### WHAT THE TASK ASKS
Write out the data exactly from its first line onward, ending with the line in which "ZnS; P3m1; r2SCAN;" appears.

Start of RECORDS TO USE

DFT results

Compound; Space group; Functional; Result
ordered Rb0.5K1.5AuAs; Pm; r2SCAN+rVV10; "electron effective mass along b 0.16 m0; me* (9° from [10−1]) 0.64 m0; me* (7° from [101]) 0.85 m0"
ZnS; P3m1; r2SCAN; "average Zn Bader charge 0.96 e; average S Bader charge -0.96 e"
Ru6GaAl5; Immm; r2SCAN; "shear modulus 115 GPa; elastic modulus (E) 295 GPa; Poisson's ratio 0.28; ρ 8.44 g/cm^3; incompressibility K 223 GPa; universal elastic anisotropy (AU) 0.20"
Mg5Rh6P; Immm; r2SCAN; "Rh 4d partial density of states at the Fermi level per eV per Rh atom 0.39; P 3p partial density of states at the Fermi level per eV per P atom 0.20"
Bi3O4F; C2/m; r2SCAN+rVV10; "average Bi Bader charge 1.90 e; average O Bader charge -1.22 e; average F Bader charge -0.83 e"
Na3La2YSe6; C2/m; r2SCAN+rVV10 shifted to the HSE06 gap; "optical absorption edge at 1 μm⁻¹ (direct transitions only) 3.36 eV; calculated energy difference ΔE (absorption onset minus band gap) 0.60 eV; optical absorption edge at 10 μm⁻¹ (direct transitions only) 3.45 eV; direct optical absorption coefficient α at λ = 589 nm 0.00 per μm; ideal solar cell efficiency for a 0.5 μm thick absorber with direct absorption only 1.8 %"
ilmenite-type LiNbO3; -; r2SCAN shifted to the HSE06 gap; "optical absorption edge at 1 μm⁻¹ (direct transitions only) 5.53 eV; calculated energy difference ΔE (absorption onset minus band gap) 0.03 eV; optical absorption edge at 10 μm⁻¹ (direct transitions only) 5.74 eV; direct optical absorption coefficient α at λ = 589 nm 0.00 per μm; ideal solar cell efficiency for a 0.5 μm thick absorber with direct absorption only 0.0 %"
Ag6Sn; R-3m; r2SCAN; formation energy from the elements 0.04 eV atom⁻¹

PbS, sheet; GGA-PBE; ionization energy: 4.54 eV
Ru3NiGeSi3 in Pm, monoclinic; SevenNet-l3i5 (machine-learned potential); bulk modulus B: 191 GPa
TiNbSiGe in Pmm2, orthorhombic; r2SCAN meta-GGA; lattice constant a: 3.585 Å; unit-cell edge length b: 7.581 Å; unit-cell edge length c: 4.658 Å; density ρ: 6.334 g cm⁻³; average nearest-neighbour interatomic distance: 2.603 Å; minimum distance from Nb to its nearest neighbors: 2.572 Å
LiF in Fm-3m, +1.6% uniaxial strain along [001], other dimensions held; DFT-LDA; electron effective mass: 0.96 m₀
α-cristobalite silicon(IV) oxide; GGA-PBE; energy per atom referenced to the P6222 structure: -11.97 meV/atom
rhombohedral perovskite cesium tribromogermanate, under biaxial strain of +1% in the (0001) plane; WC; calculated energy band gap: 1.52 eV
Hg6SSe5 in R3, rhombohedral; Stillinger-Weber (force field); volume: 27.6 Å^3/atom
K2PdF4 in I4/mmm; MACE-MPA-0 (machine-learned potential); bulk modulus B: 40 GPa
GeSiCSn in P3m1, trigonal; PET-OMat-S (machine-learned potential); volume: 19.0 Å^3/atom
rock-salt rubidium chloride in Fm-3m, cubic; PET-OMat-S (machine-learned potential); bulk modulus B: 14 GPa [experiment: bulk modulus 16.3 GPa (rock salt, 298 K, adiabatic, from single-crystal elastic constants, ultrasonic pulse)]
Sr3HfSn2O9 in P4/mmm; GGA-PBE (remark: doubtful: it includes the strain energy of another functional's geometry); formation enthalpy: -2.54 eV atom⁻¹
Ge5Si3 in P3m1, +0.5% biaxial strain in the (0001) plane; Tersoff (force field); E_strain: 0.629 meV/atom; average in-plane stress (σ_xx + σ_yy)/2 (tensile > 0): 0.947 GPa
rock-salt silver monochloride in Fm-3m, cubic, at the lattice parameters of AgBr; PBE+D3; calculated energy band gap: 0.91 eV [experiment: unstrained AgCl (Fm-3m): band gap 3.2 eV (indirect)]
boron nitride in Fmm2, orthorhombic, under biaxial strain of +1.2% in the (010) plane; rev-vdW-DF2; calculated minimum direct energy gap: 4.409 eV [experiment: BN (hexagonal (h-BN), P63/mmc): smallest direct gap 6.4 eV (film, 300 K, photocurrent spectroscopy)]
W2Mo2Se7Te in Pm; r²SCAN+D3(BJ); electron effective mass: 0.71 m₀
magnesium silicon diphosphide in Pna21, orthorhombic; GGA-PBE; volume: 21.5 Å^3/atom [experiment: MgSiP2 (I-42d): volume 20.65 Å³/atom (diffraction)]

Computed values

Tl3PS4 in Pnma
functional: r²SCAN+rVV10
cell volume per atom: 26.5 A^3/atom
lab value: volume = 26.53 Å³/atom (diffraction)

Mg3Pd2Al9 in Immm
functional: DFT (r2SCAN)
cell volume per atom: 17.4 A^3/atom

Rb3TeBr in Pnma
functional: r²SCAN+rVV10
cell volume per atom: 41.3 A^3/atom

Zn2InCr3S8 in R-3m
functional: DFT (r2SCAN)
cell volume per atom: 18.8 A^3/atom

End of RECORDS TO USE

### RESPONSE BOX
DFT results

Compound; Space group; Functional; Result
ordered Rb0.5K1.5AuAs; Pm; r2SCAN+rVV10; "electron effective mass along b 0.16 m0; me* (9° from [10−1]) 0.64 m0; me* (7° from [101]) 0.85 m0"
ZnS; P3m1; r2SCAN; "average Zn Bader charge 0.96 e; average S Bader charge -0.96 e"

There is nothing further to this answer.